WORK INSTRUCTION: Among the entries below, one line contains "W 6.369 1.232 12.618" and another contains "W 4.574 6.477 12.661". Transcribe those two lines and every line between them, exactly.

***** INFORMATION SHOWN *****

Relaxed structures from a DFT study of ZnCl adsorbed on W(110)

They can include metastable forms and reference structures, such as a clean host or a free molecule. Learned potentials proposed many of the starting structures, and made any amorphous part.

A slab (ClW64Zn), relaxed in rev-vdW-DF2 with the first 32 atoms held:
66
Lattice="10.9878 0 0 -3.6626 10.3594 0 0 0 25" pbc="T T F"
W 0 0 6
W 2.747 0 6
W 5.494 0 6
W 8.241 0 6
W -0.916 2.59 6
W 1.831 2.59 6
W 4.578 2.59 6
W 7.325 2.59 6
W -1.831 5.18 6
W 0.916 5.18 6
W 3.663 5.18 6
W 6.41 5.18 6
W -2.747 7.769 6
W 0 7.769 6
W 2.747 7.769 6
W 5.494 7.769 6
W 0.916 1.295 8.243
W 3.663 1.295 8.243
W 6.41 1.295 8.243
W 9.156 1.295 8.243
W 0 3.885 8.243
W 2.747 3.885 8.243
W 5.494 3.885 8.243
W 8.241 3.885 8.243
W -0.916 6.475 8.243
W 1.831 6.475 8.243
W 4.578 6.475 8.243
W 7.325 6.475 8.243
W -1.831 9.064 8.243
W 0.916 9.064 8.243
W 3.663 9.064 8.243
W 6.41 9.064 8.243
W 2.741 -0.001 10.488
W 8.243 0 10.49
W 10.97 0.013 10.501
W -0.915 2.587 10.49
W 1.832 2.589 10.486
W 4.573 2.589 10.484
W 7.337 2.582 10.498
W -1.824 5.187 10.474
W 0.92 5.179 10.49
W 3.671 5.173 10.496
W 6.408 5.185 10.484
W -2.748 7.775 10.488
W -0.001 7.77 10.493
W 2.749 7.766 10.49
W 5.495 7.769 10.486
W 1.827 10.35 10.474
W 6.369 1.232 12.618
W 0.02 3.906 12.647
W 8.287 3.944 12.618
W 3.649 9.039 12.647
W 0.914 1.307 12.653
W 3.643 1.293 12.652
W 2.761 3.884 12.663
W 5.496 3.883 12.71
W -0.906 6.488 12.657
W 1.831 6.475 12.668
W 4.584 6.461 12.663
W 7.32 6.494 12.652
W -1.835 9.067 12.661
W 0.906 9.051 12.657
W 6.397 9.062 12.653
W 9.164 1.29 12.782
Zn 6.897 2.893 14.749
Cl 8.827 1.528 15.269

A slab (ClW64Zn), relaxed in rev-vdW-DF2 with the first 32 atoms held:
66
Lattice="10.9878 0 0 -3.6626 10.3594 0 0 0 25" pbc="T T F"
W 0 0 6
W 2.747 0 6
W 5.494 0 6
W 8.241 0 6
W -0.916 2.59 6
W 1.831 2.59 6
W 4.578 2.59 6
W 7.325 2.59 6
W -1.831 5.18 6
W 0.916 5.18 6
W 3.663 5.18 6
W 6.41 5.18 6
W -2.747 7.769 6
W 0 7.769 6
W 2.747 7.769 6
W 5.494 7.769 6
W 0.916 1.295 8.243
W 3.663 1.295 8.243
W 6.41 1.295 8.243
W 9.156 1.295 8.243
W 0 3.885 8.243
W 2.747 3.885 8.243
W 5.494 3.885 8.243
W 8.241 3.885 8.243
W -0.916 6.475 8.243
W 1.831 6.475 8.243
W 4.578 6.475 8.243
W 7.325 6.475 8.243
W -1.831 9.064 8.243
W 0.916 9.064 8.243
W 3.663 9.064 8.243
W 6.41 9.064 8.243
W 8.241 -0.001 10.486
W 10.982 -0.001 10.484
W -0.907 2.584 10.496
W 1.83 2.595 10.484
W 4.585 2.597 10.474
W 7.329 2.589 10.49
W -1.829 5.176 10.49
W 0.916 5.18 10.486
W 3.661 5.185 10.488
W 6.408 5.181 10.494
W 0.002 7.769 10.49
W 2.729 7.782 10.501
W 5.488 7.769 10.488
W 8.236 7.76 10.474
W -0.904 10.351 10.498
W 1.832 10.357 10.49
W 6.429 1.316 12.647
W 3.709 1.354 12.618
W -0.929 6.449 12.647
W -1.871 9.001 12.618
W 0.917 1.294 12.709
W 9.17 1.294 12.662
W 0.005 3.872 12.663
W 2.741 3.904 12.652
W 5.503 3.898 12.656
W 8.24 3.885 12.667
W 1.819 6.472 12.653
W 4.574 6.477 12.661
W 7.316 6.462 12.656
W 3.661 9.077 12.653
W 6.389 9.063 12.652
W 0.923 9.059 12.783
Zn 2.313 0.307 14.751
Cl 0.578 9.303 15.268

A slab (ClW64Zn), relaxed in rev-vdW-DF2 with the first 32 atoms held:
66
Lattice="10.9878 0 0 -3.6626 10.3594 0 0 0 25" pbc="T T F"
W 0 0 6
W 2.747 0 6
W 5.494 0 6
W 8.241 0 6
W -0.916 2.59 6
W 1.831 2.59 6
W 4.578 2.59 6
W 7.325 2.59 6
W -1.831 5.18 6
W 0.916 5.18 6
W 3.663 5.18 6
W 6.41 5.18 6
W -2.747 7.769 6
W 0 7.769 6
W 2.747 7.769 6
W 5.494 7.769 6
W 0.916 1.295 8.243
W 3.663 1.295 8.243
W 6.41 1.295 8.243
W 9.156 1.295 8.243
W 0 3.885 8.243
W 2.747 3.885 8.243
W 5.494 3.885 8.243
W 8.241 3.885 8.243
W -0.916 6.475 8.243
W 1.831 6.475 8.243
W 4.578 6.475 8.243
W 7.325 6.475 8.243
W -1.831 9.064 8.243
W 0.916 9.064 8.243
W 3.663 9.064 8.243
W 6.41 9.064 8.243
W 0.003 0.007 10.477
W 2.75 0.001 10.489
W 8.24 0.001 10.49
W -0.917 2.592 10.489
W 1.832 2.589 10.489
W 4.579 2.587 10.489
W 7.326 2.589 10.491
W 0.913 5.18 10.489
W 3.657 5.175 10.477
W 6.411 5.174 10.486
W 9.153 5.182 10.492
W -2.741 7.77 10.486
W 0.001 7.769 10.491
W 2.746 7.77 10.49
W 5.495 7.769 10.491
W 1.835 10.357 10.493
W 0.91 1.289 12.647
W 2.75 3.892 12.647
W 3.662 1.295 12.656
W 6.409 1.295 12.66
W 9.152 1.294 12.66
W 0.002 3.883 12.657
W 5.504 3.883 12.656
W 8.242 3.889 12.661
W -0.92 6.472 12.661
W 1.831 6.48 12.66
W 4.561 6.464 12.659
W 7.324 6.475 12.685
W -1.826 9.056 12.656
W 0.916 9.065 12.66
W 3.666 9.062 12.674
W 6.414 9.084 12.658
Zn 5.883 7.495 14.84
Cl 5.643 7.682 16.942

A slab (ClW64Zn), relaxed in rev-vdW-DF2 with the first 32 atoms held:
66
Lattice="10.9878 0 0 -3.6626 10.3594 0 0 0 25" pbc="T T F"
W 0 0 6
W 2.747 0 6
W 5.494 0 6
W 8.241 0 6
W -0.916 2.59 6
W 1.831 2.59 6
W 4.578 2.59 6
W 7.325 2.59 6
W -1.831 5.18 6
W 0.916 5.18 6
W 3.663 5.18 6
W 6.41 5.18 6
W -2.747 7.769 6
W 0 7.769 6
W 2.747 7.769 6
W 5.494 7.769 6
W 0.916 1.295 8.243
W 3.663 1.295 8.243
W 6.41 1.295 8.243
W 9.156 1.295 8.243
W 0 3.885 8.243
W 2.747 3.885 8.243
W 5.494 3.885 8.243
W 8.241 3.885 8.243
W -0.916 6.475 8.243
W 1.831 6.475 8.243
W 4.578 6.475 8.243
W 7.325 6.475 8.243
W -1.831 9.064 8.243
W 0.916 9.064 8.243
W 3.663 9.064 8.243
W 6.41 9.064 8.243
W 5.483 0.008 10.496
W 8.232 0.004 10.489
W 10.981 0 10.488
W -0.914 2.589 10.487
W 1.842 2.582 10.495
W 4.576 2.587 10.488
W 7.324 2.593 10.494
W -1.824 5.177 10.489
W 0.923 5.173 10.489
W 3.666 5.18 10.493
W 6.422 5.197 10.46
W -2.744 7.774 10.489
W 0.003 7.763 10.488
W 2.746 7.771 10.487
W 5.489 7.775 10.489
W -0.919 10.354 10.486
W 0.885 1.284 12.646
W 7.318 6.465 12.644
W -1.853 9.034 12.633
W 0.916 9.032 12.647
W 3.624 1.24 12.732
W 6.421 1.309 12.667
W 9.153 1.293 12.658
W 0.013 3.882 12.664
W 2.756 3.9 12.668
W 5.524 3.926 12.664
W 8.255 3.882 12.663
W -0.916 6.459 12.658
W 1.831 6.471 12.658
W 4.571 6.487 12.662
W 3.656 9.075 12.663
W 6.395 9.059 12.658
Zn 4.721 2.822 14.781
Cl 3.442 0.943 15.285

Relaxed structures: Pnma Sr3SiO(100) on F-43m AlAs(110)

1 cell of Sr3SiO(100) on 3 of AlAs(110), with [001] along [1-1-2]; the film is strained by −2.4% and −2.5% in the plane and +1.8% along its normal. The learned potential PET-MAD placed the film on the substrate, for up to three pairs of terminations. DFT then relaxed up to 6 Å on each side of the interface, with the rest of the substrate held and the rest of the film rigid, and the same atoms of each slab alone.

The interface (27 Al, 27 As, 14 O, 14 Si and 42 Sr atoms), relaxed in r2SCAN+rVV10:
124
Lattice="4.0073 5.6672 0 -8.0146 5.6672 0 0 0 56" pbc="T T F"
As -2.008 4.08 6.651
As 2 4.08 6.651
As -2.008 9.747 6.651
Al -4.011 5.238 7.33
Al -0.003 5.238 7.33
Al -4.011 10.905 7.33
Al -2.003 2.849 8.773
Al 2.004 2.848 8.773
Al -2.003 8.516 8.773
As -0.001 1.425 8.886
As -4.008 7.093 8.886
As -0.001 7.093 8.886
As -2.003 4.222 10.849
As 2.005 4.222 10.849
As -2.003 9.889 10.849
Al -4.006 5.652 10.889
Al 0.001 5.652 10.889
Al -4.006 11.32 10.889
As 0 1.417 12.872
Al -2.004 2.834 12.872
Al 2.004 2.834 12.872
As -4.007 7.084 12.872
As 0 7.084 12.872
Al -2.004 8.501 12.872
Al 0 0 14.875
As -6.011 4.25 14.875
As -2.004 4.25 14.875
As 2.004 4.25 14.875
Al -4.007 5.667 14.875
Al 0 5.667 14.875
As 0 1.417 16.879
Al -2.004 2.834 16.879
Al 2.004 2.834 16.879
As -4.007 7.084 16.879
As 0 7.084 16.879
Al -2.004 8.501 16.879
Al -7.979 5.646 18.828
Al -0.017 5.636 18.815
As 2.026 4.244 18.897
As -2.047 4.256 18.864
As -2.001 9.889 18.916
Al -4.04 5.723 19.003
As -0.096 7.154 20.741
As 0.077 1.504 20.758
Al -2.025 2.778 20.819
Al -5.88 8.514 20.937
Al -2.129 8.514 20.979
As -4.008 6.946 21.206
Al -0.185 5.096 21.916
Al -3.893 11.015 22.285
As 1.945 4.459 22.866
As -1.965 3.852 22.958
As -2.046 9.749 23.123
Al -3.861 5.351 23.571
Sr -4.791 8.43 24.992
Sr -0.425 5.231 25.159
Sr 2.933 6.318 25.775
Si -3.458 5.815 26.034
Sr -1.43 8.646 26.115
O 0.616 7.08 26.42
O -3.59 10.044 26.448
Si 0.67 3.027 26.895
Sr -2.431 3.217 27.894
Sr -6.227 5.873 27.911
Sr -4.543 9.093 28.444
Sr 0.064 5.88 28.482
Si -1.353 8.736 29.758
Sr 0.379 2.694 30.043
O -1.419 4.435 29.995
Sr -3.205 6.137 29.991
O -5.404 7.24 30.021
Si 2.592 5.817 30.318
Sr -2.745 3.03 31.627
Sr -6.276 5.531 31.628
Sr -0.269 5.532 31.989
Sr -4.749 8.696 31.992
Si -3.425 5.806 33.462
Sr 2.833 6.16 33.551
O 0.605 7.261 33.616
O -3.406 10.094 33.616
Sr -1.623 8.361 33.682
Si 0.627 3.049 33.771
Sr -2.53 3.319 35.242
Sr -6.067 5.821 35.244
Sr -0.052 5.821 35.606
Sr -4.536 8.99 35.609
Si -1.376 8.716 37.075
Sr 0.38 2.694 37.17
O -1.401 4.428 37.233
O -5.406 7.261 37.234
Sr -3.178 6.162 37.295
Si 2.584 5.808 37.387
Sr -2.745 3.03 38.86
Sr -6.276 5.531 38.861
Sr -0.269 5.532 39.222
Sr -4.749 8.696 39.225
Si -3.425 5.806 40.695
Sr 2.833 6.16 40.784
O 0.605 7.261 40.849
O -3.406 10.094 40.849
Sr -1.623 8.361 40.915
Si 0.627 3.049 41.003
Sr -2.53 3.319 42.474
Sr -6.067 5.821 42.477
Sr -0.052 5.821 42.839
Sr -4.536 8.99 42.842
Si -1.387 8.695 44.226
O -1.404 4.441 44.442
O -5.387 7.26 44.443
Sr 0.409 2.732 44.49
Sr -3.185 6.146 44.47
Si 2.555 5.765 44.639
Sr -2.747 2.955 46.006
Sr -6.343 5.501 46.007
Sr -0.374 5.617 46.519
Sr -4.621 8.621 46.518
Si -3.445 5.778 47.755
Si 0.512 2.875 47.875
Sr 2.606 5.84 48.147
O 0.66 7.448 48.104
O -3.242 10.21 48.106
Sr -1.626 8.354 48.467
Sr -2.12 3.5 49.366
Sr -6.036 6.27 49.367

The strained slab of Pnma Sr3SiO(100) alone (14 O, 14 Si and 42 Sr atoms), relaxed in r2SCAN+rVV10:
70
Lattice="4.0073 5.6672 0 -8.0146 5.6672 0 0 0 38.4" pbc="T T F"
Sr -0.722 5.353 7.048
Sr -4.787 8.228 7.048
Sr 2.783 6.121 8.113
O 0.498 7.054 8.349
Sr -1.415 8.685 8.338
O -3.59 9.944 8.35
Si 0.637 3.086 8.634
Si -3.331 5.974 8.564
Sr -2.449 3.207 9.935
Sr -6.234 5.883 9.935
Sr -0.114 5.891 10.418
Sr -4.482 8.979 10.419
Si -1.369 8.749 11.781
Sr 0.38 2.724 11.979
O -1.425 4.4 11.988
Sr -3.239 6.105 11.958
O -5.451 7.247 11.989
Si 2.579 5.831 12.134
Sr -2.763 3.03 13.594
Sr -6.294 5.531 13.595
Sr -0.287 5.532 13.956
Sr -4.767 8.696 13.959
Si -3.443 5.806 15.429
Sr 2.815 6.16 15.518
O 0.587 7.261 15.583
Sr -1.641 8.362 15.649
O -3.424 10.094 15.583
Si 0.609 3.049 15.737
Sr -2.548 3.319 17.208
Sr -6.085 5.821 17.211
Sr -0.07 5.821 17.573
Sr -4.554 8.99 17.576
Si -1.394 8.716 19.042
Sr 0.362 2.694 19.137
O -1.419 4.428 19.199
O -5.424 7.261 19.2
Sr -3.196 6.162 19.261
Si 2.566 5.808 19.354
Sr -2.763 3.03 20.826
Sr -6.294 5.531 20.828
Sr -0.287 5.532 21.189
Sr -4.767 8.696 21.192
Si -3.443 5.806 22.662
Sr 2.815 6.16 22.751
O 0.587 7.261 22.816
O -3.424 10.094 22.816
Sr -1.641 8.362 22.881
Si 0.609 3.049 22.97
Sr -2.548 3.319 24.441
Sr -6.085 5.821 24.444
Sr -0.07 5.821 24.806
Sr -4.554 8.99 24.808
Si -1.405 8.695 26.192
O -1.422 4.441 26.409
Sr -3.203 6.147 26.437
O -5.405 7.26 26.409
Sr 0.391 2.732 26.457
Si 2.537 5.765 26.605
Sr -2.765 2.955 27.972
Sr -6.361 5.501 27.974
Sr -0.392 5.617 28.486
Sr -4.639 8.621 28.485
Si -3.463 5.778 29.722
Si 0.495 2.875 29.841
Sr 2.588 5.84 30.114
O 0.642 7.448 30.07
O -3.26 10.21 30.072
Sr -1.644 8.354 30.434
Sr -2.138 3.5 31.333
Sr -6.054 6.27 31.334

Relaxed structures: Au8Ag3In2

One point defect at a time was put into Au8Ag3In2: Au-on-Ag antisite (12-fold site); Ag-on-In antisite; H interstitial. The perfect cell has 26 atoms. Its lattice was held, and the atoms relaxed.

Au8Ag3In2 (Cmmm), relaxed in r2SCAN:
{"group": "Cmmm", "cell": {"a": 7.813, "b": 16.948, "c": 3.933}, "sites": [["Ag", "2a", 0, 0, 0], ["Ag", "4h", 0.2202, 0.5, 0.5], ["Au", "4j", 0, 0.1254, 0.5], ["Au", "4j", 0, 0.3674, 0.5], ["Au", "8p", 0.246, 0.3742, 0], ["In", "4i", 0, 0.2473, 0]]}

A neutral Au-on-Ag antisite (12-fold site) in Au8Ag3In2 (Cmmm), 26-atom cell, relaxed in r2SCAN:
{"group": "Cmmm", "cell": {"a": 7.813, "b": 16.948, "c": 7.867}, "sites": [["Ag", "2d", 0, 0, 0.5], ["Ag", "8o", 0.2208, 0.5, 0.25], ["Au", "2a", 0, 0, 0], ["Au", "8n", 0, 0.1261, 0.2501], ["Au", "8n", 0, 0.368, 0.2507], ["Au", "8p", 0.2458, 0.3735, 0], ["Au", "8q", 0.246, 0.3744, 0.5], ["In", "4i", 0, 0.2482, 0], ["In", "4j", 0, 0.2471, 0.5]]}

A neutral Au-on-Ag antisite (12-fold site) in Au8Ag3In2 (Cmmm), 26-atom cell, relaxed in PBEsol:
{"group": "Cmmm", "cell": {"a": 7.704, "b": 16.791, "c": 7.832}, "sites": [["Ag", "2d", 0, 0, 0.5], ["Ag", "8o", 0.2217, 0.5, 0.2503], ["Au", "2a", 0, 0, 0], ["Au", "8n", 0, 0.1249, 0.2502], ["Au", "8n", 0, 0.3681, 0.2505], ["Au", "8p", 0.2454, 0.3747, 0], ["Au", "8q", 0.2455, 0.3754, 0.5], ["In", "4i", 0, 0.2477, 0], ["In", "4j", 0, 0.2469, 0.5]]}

*****

ANSWER SECTION:
W 6.369 1.232 12.618
W 0.02 3.906 12.647
W 8.287 3.944 12.618
W 3.649 9.039 12.647
W 0.914 1.307 12.653
W 3.643 1.293 12.652
W 2.761 3.884 12.663
W 5.496 3.883 12.71
W -0.906 6.488 12.657
W 1.831 6.475 12.668
W 4.584 6.461 12.663
W 7.32 6.494 12.652
W -1.835 9.067 12.661
W 0.906 9.051 12.657
W 6.397 9.062 12.653
W 9.164 1.29 12.782
Zn 6.897 2.893 14.749
Cl 8.827 1.528 15.269

A slab (ClW64Zn), relaxed in rev-vdW-DF2 with the first 32 atoms held:
66
Lattice="10.9878 0 0 -3.6626 10.3594 0 0 0 25" pbc="T T F"
W 0 0 6
W 2.747 0 6
W 5.494 0 6
W 8.241 0 6
W -0.916 2.59 6
W 1.831 2.59 6
W 4.578 2.59 6
W 7.325 2.59 6
W -1.831 5.18 6
W 0.916 5.18 6
W 3.663 5.18 6
W 6.41 5.18 6
W -2.747 7.769 6
W 0 7.769 6
W 2.747 7.769 6
W 5.494 7.769 6
W 0.916 1.295 8.243
W 3.663 1.295 8.243
W 6.41 1.295 8.243
W 9.156 1.295 8.243
W 0 3.885 8.243
W 2.747 3.885 8.243
W 5.494 3.885 8.243
W 8.241 3.885 8.243
W -0.916 6.475 8.243
W 1.831 6.475 8.243
W 4.578 6.475 8.243
W 7.325 6.475 8.243
W -1.831 9.064 8.243
W 0.916 9.064 8.243
W 3.663 9.064 8.243
W 6.41 9.064 8.243
W 8.241 -0.001 10.486
W 10.982 -0.001 10.484
W -0.907 2.584 10.496
W 1.83 2.595 10.484
W 4.585 2.597 10.474
W 7.329 2.589 10.49
W -1.829 5.176 10.49
W 0.916 5.18 10.486
W 3.661 5.185 10.488
W 6.408 5.181 10.494
W 0.002 7.769 10.49
W 2.729 7.782 10.501
W 5.488 7.769 10.488
W 8.236 7.76 10.474
W -0.904 10.351 10.498
W 1.832 10.357 10.49
W 6.429 1.316 12.647
W 3.709 1.354 12.618
W -0.929 6.449 12.647
W -1.871 9.001 12.618
W 0.917 1.294 12.709
W 9.17 1.294 12.662
W 0.005 3.872 12.663
W 2.741 3.904 12.652
W 5.503 3.898 12.656
W 8.24 3.885 12.667
W 1.819 6.472 12.653
W 4.574 6.477 12.661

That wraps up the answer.